The Sheriff’s Office has only 11 officers who respond to calls, Marchena pointed out. Each works an eight-hour shift. Two shifts operate each day, she continued. The first is from 8 a.m. to 4 p.m.; the second, from 4 p.m. to midnight. One person is on call from midnight to 8 p.m. if a call necessitates a response during those hours, she added.
At the shelter, she continued, 10 employees each day care for the animals, answer questions posed by members of the public, handle adoptions and the fostering of animals, and coordinate the assistance of volunteers.
“We are fortunate to have an amazing group of volunteers who assist with feeding, walking and cleaning,” Marchena said. Altogether, the number of volunteers is about 200, she added. Their work equates to what four full-time employees would be doing, she pointed out. “We would really struggle on a day-to-day basis without their generous assistance.”

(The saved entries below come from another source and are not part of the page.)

Estimates, from a fitted model

ML-estimated bulk modulus K [GPa]:
Pnma CeNi5As3, 135
NbGa2, 130
P21/c Ba2Fe(OH)6, 41.1
YFe2Ge2B, 141
GeNiO3, 203
NaPr(CO)4, 56
Gd2Al6Cd3Te3Se12, 39.2
Nd3SnIn5, 61
Ti3Si0.39Ge0.61C2, 174
EuGe2, 54
CoB4, 242
Cs2Gd2CF4, 43.1
Sr(KO)2, 46.6
YNdO3, 149
ReNi22, 204
Ta4Nb6In3C5, 204
CuTiO3, 90
Sc2Se2O7, 64
IrB, 281
Na2Ge3O7, 95
Ho2O7Zr2, 169
B0.41C0.59N0.67, 31.7
Nb3Sc11Te24, 39.5
Dy0.8Eu0.2, 24.0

Approximate values from a learned model for real and hypothetical materials

| Compound | Space group | Case | Method | Remark | Result |
|---|---|---|---|---|---|
| P63/mmc TaS2(0001) on I-42d CuGaSe2(110) | - | - | ML-r2SCAN+rVV10 with HSE06 band edges | this method failed a lab check | electron barrier 0.94 eV |
| I4/mmm Y2BiO2(001) on P213 CoSi(100) | - | - | ML-r2SCAN+rVV10 | this method failed a lab check | work of separation 2.79 J/m² |
| monolayer ZrS2 on Ta2Se | - | - | ML-r2SCAN+rVV10 | - | unrelaxed work of separation 0.43 J/m² |
| SiS2 | I-42d | O on S's site, in the growth that favours it most | ML-r2SCAN with HSE06 band edges | further charges may be stable | formation energy with Fermi level in mid gap 0.64 eV |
ML estimates (not first-principles results)

At the ML-r2SCAN level, Mg4ZnCdHg2Te8 in I-4 shows a ΔH_f of -0.71 eV atom⁻¹.

According to ML-r2SCAN, Ca7Sr5W4N16 in P21, No. 4 has a ΔH_f of -1.23 eV atom⁻¹.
1. Ca2MgSi2O7 [P-421m], (001) surface, from the bulk band edges: ML-r²SCAN E_vac − E_VBM 3.84 eV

LaY0.75In0.25O3/LaAl0.25Sc0.75O3 on BiSc0.25In0.75O3(001) by an ML model of a dielectric-dependent hybrid + spin-orbit coupling (remark: this method failed a lab check) => CBO (LaAl0.25Sc0.75O3 relative to LaY0.75In0.25O3) -0.3 eV
junction between β-Al1.25In0.5Ga0.25O3 and β-Al0.5In0.25Ga1.25O3, strained to β-AlIn0.25Ga0.75O3 (−201) by an ML model of a dielectric-dependent hybrid + spin-orbit coupling (remark: this method failed a lab check) => CBO (β-Al0.5In0.25Ga1.25O3 relative to β-Al1.25In0.5Ga0.25O3) -0.3 eV
junction between La0.5Y0.5Al0.5Sc0.5O3 and KTaO3, strained to SrZr0.5Sn0.5O3 (001) by an ML model of a dielectric-dependent hybrid + spin-orbit coupling (remark: this method failed a lab check) => CBO (KTaO3 relative to La0.5Y0.5Al0.5Sc0.5O3) -2.6 eV
junction between Ba0.5Sr0.5Zr0.75Ti0.25O3 and NaSbO3, strained to KNbO3 (001) by an ML model of a dielectric-dependent hybrid + spin-orbit coupling (remark: this method failed a lab check) => CBO (NaSbO3 relative to Ba0.5Sr0.5Zr0.75Ti0.25O3) -2.2 eV
junction between Ag0.5K0.5NbO3 and LaAlO3, strained to PbSnO3 (001) by an ML model of a dielectric-dependent hybrid + spin-orbit coupling (remark: this method failed a lab check) => CBO (LaAlO3 relative to K0.5Ag0.5NbO3) 2.1 eV
junction between KTaO3 and BaTi0.5Hf0.5O3, strained to KNb0.5Sb0.5O3 (001) by an ML model of a dielectric-dependent hybrid + spin-orbit coupling (remark: this method failed a lab check) => CBO (BaHf0.5Ti0.5O3 relative to KTaO3) 0.6 eV
BiLuO3/KTaO3 on SrTiO3(001) by an ML model of a dielectric-dependent hybrid + spin-orbit coupling (remark: this method failed a lab check) => CBO (KTaO3 relative to BiLuO3) -1.0 eV
junction between KTaO3 and SrGeO3, strained to PbTiO3 (001) by an ML model of a dielectric-dependent hybrid + spin-orbit coupling (remark: this method failed a lab check) => CBO (SrGeO3 relative to KTaO3) -1.4 eV
β-Al0.5In0.25Ga1.25O3/β-Al1.25Ga0.75O3 on β-Ga2O3(−201) by an ML model of a dielectric-dependent hybrid + spin-orbit coupling (remark: this method failed a lab check) => CBO (β-Al1.25Ga0.75O3 relative to β-Al0.5In0.25Ga1.25O3) 0.7 eV
junction between LaSc0.5Al0.5O3 and AgNb0.75Ta0.25O3, strained to K0.5Na0.5NbO3 (001) by an ML model of a dielectric-dependent hybrid + spin-orbit coupling (remark: this method failed a lab check) => CBO (AgTa0.25Nb0.75O3 relative to LaAl0.5Sc0.5O3) -3.2 eV
LaLuO3/BiYO3 on LaScO3(001) by an ML model of a dielectric-dependent hybrid + spin-orbit coupling (remark: this method failed a lab check) => CBO (BiYO3 relative to LaLuO3) -2.4 eV
junction between SrSn0.5Hf0.5O3 and SrSn0.25Hf0.75O3, strained to SrHf0.75Sn0.25O3 (001) by an ML model of a dielectric-dependent hybrid + spin-orbit coupling (remark: this method failed a lab check) => CBO (SrHf0.75Sn0.25O3 relative to SrHf0.5Sn0.5O3) 0.0 eV
junction between β-In0.25Al0.75GaO3 and β-Al1.25In0.5Ga0.25O3, strained to β-Ga2O3 (010) by an ML model of a dielectric-dependent hybrid + spin-orbit coupling (remark: this method failed a lab check) => CBO (β-Al1.25In0.5Ga0.25O3 relative to β-Al0.75In0.25GaO3) -0.1 eV
junction between Ca0.5Sr0.5SnO3 and PbHfO3, strained to Ba0.5Ca0.5HfO3 (001) by an ML model of a dielectric-dependent hybrid + spin-orbit coupling (remark: this method failed a lab check) => CBO (PbHfO3 relative to Sr0.5Ca0.5SnO3) 0.5 eV
NaTaO3/LaAl0.75Y0.25O3 on LaGaO3(001) by an ML model of a dielectric-dependent hybrid + spin-orbit coupling (remark: this method failed a lab check) => CBO (LaAl0.75Y0.25O3 relative to NaTaO3) 2.1 eV
junction between CaSn0.25Hf0.75O3 and PbTiO3, strained to NdScO3 (001) by an ML model of a dielectric-dependent hybrid + spin-orbit coupling (remark: this method failed a lab check) => CBO (PbTiO3 relative to CaHf0.75Sn0.25O3) -2.7 eV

Further, various groups, including the Humane Society, help staff find owners of animals that have been brought to the shelter, Marchena continued, and they assist with adoptions.
As for expanding the Bee Ridge facility: Marchena said, “We believe there is opportunity on the current Animal Services campus.” Consolidation of the operations of each of the Sheriff’s Office divisions in one area “is a preferred practice,” she pointed out.
Then Marchena showed the commissioners a graphic depicting possible expansion areas on the Bee Ridge Road site.
“You have the property right there,” Knight added. “Having everything on one campus is the best,” he said, reiterating Marchena’s earlier point.
“I’m glad to see there’s room for expansion on property that we own,” Commissioner Alan Maio told Knight.
Maio then asked County Administrator Lewis what Lewis felt the board’s next step should be to make that expansion possible.
“First of all,” Lewis replied, “the commissioners would have to direct us that that’s a priority … I don’t know what the sheriff’s timing would be … We would need a little bit more information.”
Knight emphasized that his goal that day was just to make the board members aware of the situation at the Animal Services facility.
“I like the way you’re doing this,” Chair Charles Hines told Knight. “We need to keep this [issue] in mind, too.”